Gas leaks are a major problem and need to be proactively searched for and identified. Unmonitored gas leaks not only compromise the safety of a facility – they also put staff, students, educators and the public at risk. At VSC Fire & Security, we’re focused on innovation and developing strong relationships with our customers. So, when our one of our largest clients asked us to help them with an innovative solution for gas detection, we were ready to take on the task. Here’s how the experience played out.

 

Our History with this Client

We had worked with this client to install a VESDA Air Sampling system in their Data Center, throughout the support area of the building addition. This included the Chiller room, Main electrical rooms, the Generator and the Battery Rooms. VESDA systems were installed during the 3rd phase of the original construction of the building.

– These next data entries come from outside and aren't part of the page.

Relaxed surfaces of GaAsBeTe (Pmn21)

Miller indices refer to the conventional cell with roughly a = 4.0 Å, b = 8.0 Å, c = 5.6 Å. A slab's termination, or an adsorbate's site, needn't be the most stable one. Unless it was free, the lattice is the bulk crystal's, which may come from another functional.

A (010) slab (4 As, 4 Be, 4 Ga and 4 Te atoms), relaxed in r2SCAN+rVV10:
16
Lattice="3.9892 0 0 0 5.6414 0 0 0 28.2885" pbc="T T F"
Te 0 1.54 6.987
Be 1.995 2.681 7.651
As 1.995 4.309 9.088
Ga 0 0.057 9.226
Ga 1.995 2.862 11.059
As 0 1.467 11.222
Be 0 0.233 13.073
Te 1.995 4.462 13.202
Te 0 1.642 15.087
Be 1.995 3.054 15.216
As 1.995 4.288 17.066
Ga 0 0.041 17.23
Ga 1.995 2.878 19.062
As 0 1.488 19.2
Be 0 5.501 20.638
Te 1.995 4.361 21.301
Relaxed structures: Mg

In pure Mg, one Mg atom in 36 was replaced by Li or Ag. All runs used one cell of 36 atoms, in which the atoms and the lattice relaxed.

Li substituting for Mg in Mg (P63/mmc), 1 in 36, relaxed in PBEsol (VASP) (doubtful: the k-mesh, or the interpolation on it, may be too coarse):
{"group": "P-6m2", "cell": {"a": 9.542, "c": 10.222}, "sites": [["Li", "1a", 0, 0, 0], ["Mg", "1b", 0, 0, 0.5], ["Mg", "1c", "1/3", "2/3", 0], ["Mg", "1d", "1/3", "2/3", 0.5], ["Mg", "1e", "2/3", "1/3", 0], ["Mg", "1f", "2/3", "1/3", 0.5], ["Mg", "6l", 0.3326, 0.0002, 0], ["Mg", "6m", 0.0001, 0.3336, 0.5], ["Mg", "6n", 0.1107, 0.2214, 0.2485], ["Mg", "6n", 0.1109, 0.5555, 0.2504], ["Mg", "6n", 0.4445, 0.2222, 0.2503]]}

Ag substituting for Mg in Mg (P63/mmc), 1 in 36, relaxed in PBEsol (VASP) (doubtful: the k-mesh, or the interpolation on it, may be too coarse):
{"group": "P-6m2", "cell": {"a": 9.505, "c": 10.186}, "sites": [["Ag", "1a", 0, 0, 0], ["Mg", "1b", 0, 0, 0.5], ["Mg", "1c", "1/3", "2/3", 0], ["Mg", "1d", "1/3", "2/3", 0.5], ["Mg", "1e", "2/3", "1/3", 0], ["Mg", "1f", "2/3", "1/3", 0.5], ["Mg", "6l", 0.3288, 0.0022, 0], ["Mg", "6m", 0.0011, 0.3332, 0.5], ["Mg", "6n", 0.1089, 0.2178, 0.2444], ["Mg", "6n", 0.1109, 0.5554, 0.2486], ["Mg", "6n", 0.4456, 0.2228, 0.2515]]}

Because we handle the inspection and maintenance at this facility, we can “watch” the systems we installed and provide added value to the customer. For over 6 years since the VESDA were installed, air flow faults were reported due to the opening of the large roll up doors that directly affected the air flow. Other than the required filter changes, and yearly inspection, these systems have continued to be solid and problem free.

 

Our Customer’s Request

The customer had heard of the newer ECO gas sensor by VESDA that could be tied directly to the sampling pipes for detecting different types of gases. The client was inquiring about making use of this new gas sensor technology in their battery rooms where we currently had the VESDA systems installed. The ceilings are 20’ in height with spot type hydrogen sensors mounted on the ceiling that are monitored by the BMS system. These hydrogen detectors were installed when the 1st phase of the construction was carried out in 2008. There are multiple rows of batteries which are 12 feet high that cover the entire battery room for both battery rooms. Since the detectors were installed at the ceiling, and now the battery racks are live, you would need to erect a scaffolding system across the entire room to replace or calibrate these existing hydrogen detectors (these should be calibrated every year).

 

vesda gas detection system vsc fire and security inc

Communicating with VESDA

We first reached out to VESDA and found that the ECO gas sensor would only work with 5 holes in each pipe run. The current VESDA system has 4 pipe runs per unit with 8 to 10 holes per pipe run. In order to use the VESDA gas sensing solution, we would need to run new piping across the entire room. Instead, we investigated replacing the VESDA control unit with a Notifier FAAST addressable aspiration system. This approach would re-use the existing room piping and we could add the Honeywell hydrogen sensor at the new FAAST units. This will make it possible for the new unit to provide current air sampling detection for early warning detection, and the added hydrogen sensing from the same unit.

 

Collaborating with Product Engineers

We worked with the product engineers from Honeywell, System Sensor and Notifier to verify that the existing pipe runs would work with the FAAST units. Once we had the green light to proceed from both the manufacturer and the client, we replaced one unit at a time; one in each battery room, allowing the second VESDA units to remain until the new units were settled. The original units by VESDA were Scanners, which have 4 ports and pipe identification. We replaced the VESDA Scanners with the FAAST-2000 series units which also had pipe identification.

 

Shortly after installing the FAAST units, we kept getting a trouble reporting for pipe identification and the solution was to turn this feature “off” at the software level. This would give the manufacture more time to study the problem while removing the “trouble” report from the customer. While the system still worked, it just didn’t have the pipe identification which was an important aid in finding the source of an alarm in this maze of battery racks.

 

During the period of review by the product engineers, we received a call from the site stating that the Midas hydrogen sensor had gone into alarm. “No hurry, it’s probably another false alarm”. Our tech, armed with a sniffer, entered the space to find the handheld meter pegged in an extremely hydrogen rich room. One of the building’s exhaust fans for the Battery room had failed, however the site engineers didn’t believe it was a real alarm because the BMS hydrogen sensor didn’t react. So, our FAAST and Midas combination did function, less the pipe identification, and potentially saved someone’s life.

 

Honeywell Purchases VESDA

Next came the real problem – Honeywell purchased VESDA. Now the companies had two parallel products and eventually one product would be phased out, i.e. FAAST. We now began pushing VESDA to test with the Midas gas sensor. We needed them to sign off that their product would work with our current pipe arrangement, with the existing number of holes. Supplying all the calculations and designs, VESDA engineers did sign off on the change.

 

Addressing the Money and Expense

Now with the final direction, all that was left was settling the money and expense. Honeywell and VESDA stood beside us and worked with us to make this right. There’s nothing more rewarding than having a successful partnership with our clients and industry professionals like Honeywell and VESDA.

 

The End Result

We’re able to offer our client’s facility the most efficient and comprehensive and reliable gas leak detection services available for their unique situation.  In addition, VESDA now has a better gas detection solution with the Midas gas sensor and we have a product installed that we can stand behind for our customer.